So, by 1923, Ria knew the stillness and poise required for art modelling. Tuohy couldn’t afford to pay her, although he sometimes offered paintings as recompense. But in 1924, something changed. The Dublin Drama League decided to produce Pirandello’s experimental work Henry IV and Lennox Robinson would play the lead role.
Pirandello’s Henry IV is not the Shakespearean king. The play centres on a man that is dressed in costume as the king for a fancy dress party when he has an accident and falls unconscious. On waking, he believes that he is the king. Pirandello understood the fine line between theatre and madness.
Although the performance would only take place on a Sunday evening (mostly an invited audience, I’m guessing) on the Abbey stage, the artist Beatrice Campbell (later Lady Gleneavy) was asked to paint life-size portraits of the characters to be used in the production. She used the actors as models and the portraits formed the backdrop for the production. Accounts reveal that the actors ‘stepped out’ of their portraits, highlighting the porous walls between life and art.

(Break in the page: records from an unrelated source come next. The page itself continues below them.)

r2SCAN run on MgAu4Al3 [I4/mmm] finished: width of hyperbolic range = 0.00 eV, mean interband ε2 from 800 to 2500 nm = 48
r2SCAN run on Y2RuGe [P21/m] finished: width of hyperbolic range = 0.00 eV, mean interband ε2 from 800 to 2500 nm = 39
r2SCAN run on Fe3Co4 [R-3m] finished: width of hyperbolic range = 0.00 eV, mean interband ε2 from 800 to 2500 nm = 26
r2SCAN run on Mg3ZnGa3Ge2 [P-62m] finished: width of hyperbolic range = 0.00 eV, mean interband ε2 from 800 to 2500 nm = 31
First-principles data

Within LDA, the (010) facet of magnesium zinc oxide (Mg5ZnO6) [Cmmm] (thickness t = 6.3 Å) is found to have an electron affinity of 2.05 eV.

The (110) facet of magnesium oxide (MgO) [F-43m] (thickness t = 6.5 Å) was studied in r²SCAN, where its electron affinity equals 2.32 eV. Experimentally, MgO (Fm-3m) has an electron affinity of 1 eV.

The (11-20) facet of cadmium mercury sulfide (CdHgS2) [R3m] (thickness t = 6.3 Å) was studied in HSE06, where its electron affinity equals 4.18 eV.

Within PBE0@PBE, a 2D sheet of Bi2Sb2S3Te3 [Cm] (1-layer) (remark: doubtful) is found to have an electron affinity of 4.53 eV.

The (110) surface of zinc-blende CuCl [F-43m] (9.6 Å film) was studied in HSEsol (remark: doubtful: the cells may differ in a second way, such as a distortion that only some of them made, so their differences needn't come from the stated change), where its electron affinity equals 3.90 eV.

The (0001) surface of beta-Ge3N4 [P63/m] (6.2 Å film) was studied in GGA-PBEsol, where its electron affinity equals 5.04 eV.

Within r²SCAN, a (100)-oriented BaTeS2 surface [P-42_1m] (thickness t = 14.4 Å) is found to have an electron affinity of 3.99 eV.

Within PBE+D3(BJ), a 2D sheet of magnesium aluminum hydride (MgAl2H8) [P-3m1] (3-layer stack) is found to have an electron affinity of 3.22 eV.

{"formula": "potassium lithium antimonide KLi2Sb", "sg": "Fm-3m", "xc": "HSE06", "magnetic moment per atom [μB per atom]": 0.0}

According to HSE06 hybrid DFT, tetragonal Bi3Ca7O2 (space group I4/mmm) (+2.4% biaxial strain in the (001) plane, other dimensions held) has a density of electronic states g(E) within roughly 0.4 eV on either side of the Fermi level of 0.366 states/eV per atom, an energy relative to the unstrained structure of 10.33 meV per atom and a ⟨σ_∥⟩ (tension positive) of 2.503 GPa. At the r2SCAN meta-GGA level, SrAg3Al2 (space group P6/mmm) (-1.5% uniaxial strain along [0001]) (remark: doubtful) shows an energy relative to the unstrained structure of 1.937 meV per atom. At the DFT-LDA level, hexagonal Ni3TiGe2 (space group P63/mmc) shows a density of electronic states g(E) within roughly 0.4 eV on either side of the Fermi level of 0.715 states/eV per atom. At the BEEF-vdW level, Mg2MoO4 (space group C2/c) (remark: doubtful: it includes the strain energy of another functional's geometry) shows a formation energy per atom of -2.14 eV/atom.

Computed values

## ZrAs₂O₅ (C2/c)
DFT-r2SCAN results
volume: 14.6 Å³/atom

## Y₂SbO₂ (I4/mmm)
DFT-r2SCAN results
volume: 19.6 Å³/atom

## Ta₃C₂ (tantalum carbide) (Fddd)
DFT-r2SCAN results
volume: 12.8 Å³/atom

## Ta₂IrAl₃ intermetallic (R3̄m)
DFT-r2SCAN results
volume: 15.3 Å³/atom

## Pt₇Au₃Se₂₀ (platinum gold selenide) (P2/m)
r2SCAN+rVV10 results
volume: 20.8 Å³/atom

## MgPt2Sn3 (I-42d)
DFT-PBEsol results
volume: 21.4 Å³/atom

## Hf₁₁Al₃B₁₆ (hafnium aluminum boride) (P6̄m2)
DFT-r2SCAN results
volume: 11.9 Å³/atom

## Sc₄GeSe₃ (I4/mmm)
DFT-r2SCAN results
volume: 20.5 Å³/atom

Q: What does MACE-MPA-0 (machine-learned potential) give for L12 TiIr3 (Pm-3m) (-1% biaxial strain parallel to (111))?
A: The E(ε) − E(0) is 6.256 meV atom⁻¹ and the mean biaxial stress (tension positive) is -7.043 GPa.

Q: What does SevenNet-0 (machine-learned potential) give for Sr2CuO3 (Immm) (+1.2% biaxial strain parallel to (001))?
A: The E(ε) − E(0) is 2.071 meV atom⁻¹ and the mean biaxial stress (tension positive) is 1.819 GPa.

Task: estimate the PET-OMat-S (machine-learned potential) result for Zn3MoN4 (Pmn2_1) (-1% biaxial strain parallel to (001)).
Answer: E(ε) − E(0) 2.054 meV atom⁻¹ and mean biaxial stress (tension positive) -2.659 GPa

Q: What does DFT-LDA give for PbF4 (I4/mmm) (+0.5% biaxial strain parallel to (001))?
A: The E(ε) − E(0) is 0.538 meV atom⁻¹ and the mean biaxial stress (tension positive) is 1.292 GPa.

Task: estimate the DFT (PBEsol) result for Ba3MoO6 (C2/m) (+0.75% biaxial strain parallel to (001)).
Answer: E(ε) − E(0) 0.595 meV atom⁻¹ and mean biaxial stress (tension positive) 0.771 GPa

Task: estimate the PET-OMAD-S (machine-learned potential) result for InGaAlN3 (P3m1) (+1% strain applied along the [0001] axis).
Answer: E(ε) − E(0) 1.177 meV atom⁻¹ and applied uniaxial stress (σ > 0 for tension) 3.057 GPa

Task: estimate the DFT (PBEsol) result for wurtzite BeO (-1% biaxial strain parallel to (10-10)).
Answer: E(ε) − E(0) 2.322 meV atom⁻¹ and mean biaxial stress (tension positive) -5.066 GPa

Task: estimate the rev-vdW-DF2 result for CdZn2SSe2 (Cm) (+3% uniaxial strain along [100]).
Answer: E(ε) − E(0) 6.204 meV atom⁻¹ and applied uniaxial stress (σ > 0 for tension) 2.293 GPa

Task: estimate the r2SCAN+SOC result for Mg2La2Pd (I4/mmm) (+3% biaxial strain in (001), no Poisson relaxation).
Answer: E(ε) − E(0) 14.27 meV atom⁻¹ and mean biaxial stress (tension positive) 2.680 GPa

Task: estimate the HSE06 hybrid DFT result for Co4Ga3Ge (P4/mmm) (-0.5% uniaxial strain along [110]) (remark: doubtful).
Answer: E(ε) − E(0) 0.203 meV atom⁻¹ and applied uniaxial stress (σ > 0 for tension) -1.036 GPa

Task: estimate the r2SCAN meta-GGA result for InGaN2 (P-4m2) (+2% biaxial strain in (100), no Poisson relaxation).
Answer: E(ε) − E(0) 12.24 meV atom⁻¹ and mean biaxial stress (tension positive) 7.248 GPa

Q: What does r2SCAN meta-GGA give for CsLiI2 (P4/nmm) (-1.5% strain applied along the [001] axis)?
A: The E(ε) − E(0) is 0.760 meV atom⁻¹ and the applied uniaxial stress (σ > 0 for tension) is -0.392 GPa.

Ba4Nb12O19 [#65] by r2SCAN => magnetic moment 0.0 μB/atom
V5S8 [#10] by r2SCAN => magnetic moment 0.7 μB/atom
ScSBr [#160] by HSE06+D3 => magnetic moment 0.0 μB/atom
Hf8HgGa2C4Bi4 [Pmm2] by r²SCAN+rVV10 => magnetic moment 0.0 μB/atom
MgGe2Te2 [P-3m1] by r²SCAN+rVV10 => magnetic moment 0.0 μB/atom
Ca4Ag4Bi4Ge4(OH)3Se14Cl [#2] by r²SCAN+rVV10 => magnetic moment 0.0 μB/atom
rhombohedral NdAlO3 by HSE06 (remark: 4f moments left out) => magnetic moment 0.0 μB/atom
La6Hf10SnSe6S20 [#12] by r2SCAN => magnetic moment 0.0 μB/atom
KSb [#154] by HSE06+D3 => magnetic moment 0.0 μB/atom
HfW7N12 [#162] by r2SCAN => magnetic moment 0.0 μB/atom
CoGaSn [R-3m] by r2SCAN => magnetic moment 0.0 μB/atom
Zr3TaN4 [R-3m] by r2SCAN => magnetic moment 0.0 μB/atom
LiHf3N4 [#166] by r2SCAN => magnetic moment 0.0 μB/atom
Re2Fe [#139] by r2SCAN => magnetic moment 1.1 μB/atom
FeB-type LaSi [#62] by r2SCAN => magnetic moment 0.0 μB/atom
Pd3B [#167] by r2SCAN => magnetic moment 0.0 μB/atom
Pt2ZrAl [#194] by r2SCAN => magnetic moment 0.0 μB/atom
MgCdAs4 [#22] by r2SCAN => magnetic moment 0.0 μB/atom
Sc5Ir3 [#193] by PBEsol => magnetic moment 0.0 μB/atom
MgCd7Zn24Te31S [#160] by HSEsol => magnetic moment 0.0 μB/atom
Zr3CoSi3 [#12] by r2SCAN => magnetic moment 0.0 μB/atom
TiNiRh2 [#123] by r2SCAN (remark: the magnetic order is undecided) => magnetic moment 0.0 μB/atom
ThRu2Si2 [#139] by r2SCAN => magnetic moment 0.0 μB/atom
ZnGeS2 [#164] by r²SCAN+rVV10 => magnetic moment 0.0 μB/atom
LaPd4AuSi [#123] by r2SCAN => magnetic moment 0.0 μB/atom
Ba3Ru4O16 [#81] by r2SCAN (remark: the magnetic order is undecided) => magnetic moment 0.3 μB/atom
Zr6In2C3Bi4 [#12] by r2SCAN => magnetic moment 0.0 μB/atom
K2La2AlNb2O10 [#139] by r2SCAN => magnetic moment 0.0 μB/atom
CoNi3 [#65] by r2SCAN => magnetic moment 1.0 μB/atom [observed: Co0.25Ni0.75 (alloy, fcc, Fm-3m): saturation moment per atom 0.876 μB (298 K)]
Fe2Cr3O12 [#60] by r²SCAN+U+rVV10 => magnetic moment 0.0 μB/atom
LaY35UMo5O72 [#1] by r2SCAN => magnetic moment 0.0 μB/atom
ScTiN2 [#227] by r2SCAN => magnetic moment 0.0 μB/atom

Computed values

| compound | symmetry | system | functional | remark | result |
|---|---|---|---|---|---|
| ordered Cd0.25Zn0.75Se | P-4m2 | Sb replacing Se (Sb_Se) (next to 4 Zn), substitution level 1/16 | PBEsol | doubtful: the k-mesh, or the interpolation on it, may be too coarse | M_tot per cell 0.333 μB; maximum spin magnetic moment on a single atom 0.077 μB |
| ordered Mg0.25Cd0.75Te | P-43m | Cu replacing Cd (Cu_Cd), substitution level 1/12 | PBEsol | doubtful | M_tot per cell 0.147 μB; maximum spin magnetic moment on a single atom 0.028 μB |
| MnMg3N3 | Cmcm | C replacing N (C_N) (6-fold site), substitution level 1/12 | r2SCAN | - | M_tot per cell 1 μB; maximum spin magnetic moment on a single atom 1.715 μB |
| PdGeS3 | C2/m | Bi substituting for Ge, 1 in 6 | LDA | - | M_tot per cell 0.940 μB; maximum spin magnetic moment on a single atom 0.168 μB |
| Sn2GeSi3N8 | R3m | Bi replacing Sn (Bi_Sn) (4-fold site), substitution level 1/4 | PBEsol | doubtful | M_tot per cell 0.151 μB; maximum spin magnetic moment on a single atom 0.040 μB |
| Au3Pt12V | P4/mmm | neutral Au vacancy (Vac_Au) (site 2 of 2), 32-atom supercell | r2SCAN | doubtful | M_tot per cell 1.537 μB |
| Mg2PN3 | Cmc21 | Sb substituting for Mg, 25% Sb | r2SCAN+D3(BJ)-ATM | - | M_tot per cell 1 μB; maximum spin magnetic moment on a single atom 0.176 μB |
| PtFeZr2Sb2 | I-42d | neutral Fe antisite on the Pt site (Fe_Pt), 24-atom supercell | PBEsol | doubtful | M_tot per cell 2 μB |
First-principles data

compound  space group  case  method  result
Mg5ZnTe6  P-31m  +2% uniaxial strain along [0001]  PBEsol  energy relative to the unstrained cell 2.390 meV/atom; uniaxial stress, positive in tension 1.388 GPa
rhombohedral CuGePS  R3m  +1.12% [1$\bar{1}$00]/[11$\bar{2}$0] shear strain  HSE06  energy relative to the unstrained cell 0.362 meV/atom; shear stress 0.542 GPa
trigonal InGa$_{5}$Bi$_{6}$  P3m1  (0001) biaxial strain, ε$_{∥}$ = -3%, ε$_{⊥}$ = 0  r2SCAN  energy relative to the unstrained cell 20.04 meV/atom; mean in-plane stress, positive in tension -3.373 GPa
rhombohedral CdZn$_{4}$S$_{2}$Te$_{3}$  R3m  (10$\bar{1}$0) biaxial strain, ε = -1.6%  r2SCAN  energy relative to the unstrained cell 4.174 meV/atom; mean in-plane stress, positive in tension -1.621 GPa
Cs$_{2}$KCuF$_{6}$ double perovskite  -  (111) biaxial strain, ε = -1.6%  MACE-MPA-0 (machine-learned potential)  energy relative to the unstrained cell 1.700 meV/atom; mean in-plane stress, positive in tension -0.924 GPa
triclinic Au$_{2}$Tl$_{2}$I$_{3}$Br$_{5}$  P1  (001) biaxial strain, ε$_{∥}$ = +3%, ε$_{⊥}$ = 0  rVV10  energy relative to the unstrained cell 6.483 meV/atom; mean in-plane stress, positive in tension 0.875 GPa
tetragonal ordered K0.5Rb1.5PtH2  P-4m2  uniaxial strain ∥ [100]: -2.4%  r2SCAN  energy relative to the unstrained cell 1.344 meV/atom; uniaxial stress, positive in tension -0.687 GPa
rhombohedral CdGaSbSe  R3m  (0001) biaxial strain, ε = -1%  r2SCAN  energy relative to the unstrained cell 2.148 meV/atom; mean in-plane stress, positive in tension -1.097 GPa
tetragonal B$_{4}$PAsSb$_{2}$  I$\bar{4}$2m  (001) biaxial strain, ε = +1.5%  PBEsol  energy relative to the unstrained cell 5.404 meV/atom; mean in-plane stress, positive in tension 3.761 GPa
cubic Ti$_{2}$WNi  Fm$\bar{3}$m  ε = +1.5% along [001], all other strain components zero  MACE-MPA-0 (machine-learned potential)  energy relative to the unstrained cell 2.595 meV/atom; uniaxial stress, positive in tension 3.697 GPa
trigonal HfTi$_{3}$Si$_{2}$C$_{6}$  P3m1  (0001) biaxial strain, ε = +0.75%  LDA  energy relative to the unstrained cell 1.352 meV/atom; mean in-plane stress, positive in tension 2.454 GPa
trigonal Ga$_{3}$AlAs$_{2}$Sb$_{2}$  P3m1  (11$\bar{2}$0) biaxial strain, ε = -2%  PBEsol  energy relative to the unstrained cell 7.583 meV/atom; mean in-plane stress, positive in tension -2.452 GPa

On April 27th 1924, Ria Mooney stepped out of a portrait of herself as the Marchesa Matilda de Tuscany. How that looked, we can only imagine. But Ria stepped away from a full-length, portrait of herself dressed as a queen to become a fully-dimensional actress. She never entirely left the art world, but brought her artistic vision with her to the theatre. And I, for one, am very happy that she did.
So, in a month coming down with commemorations, please don’t forget to mark Ria’s arrival. Visit an art gallery, or open an art book. Raise a glass, or even a cup of tea, in thanks for Ria Mooney.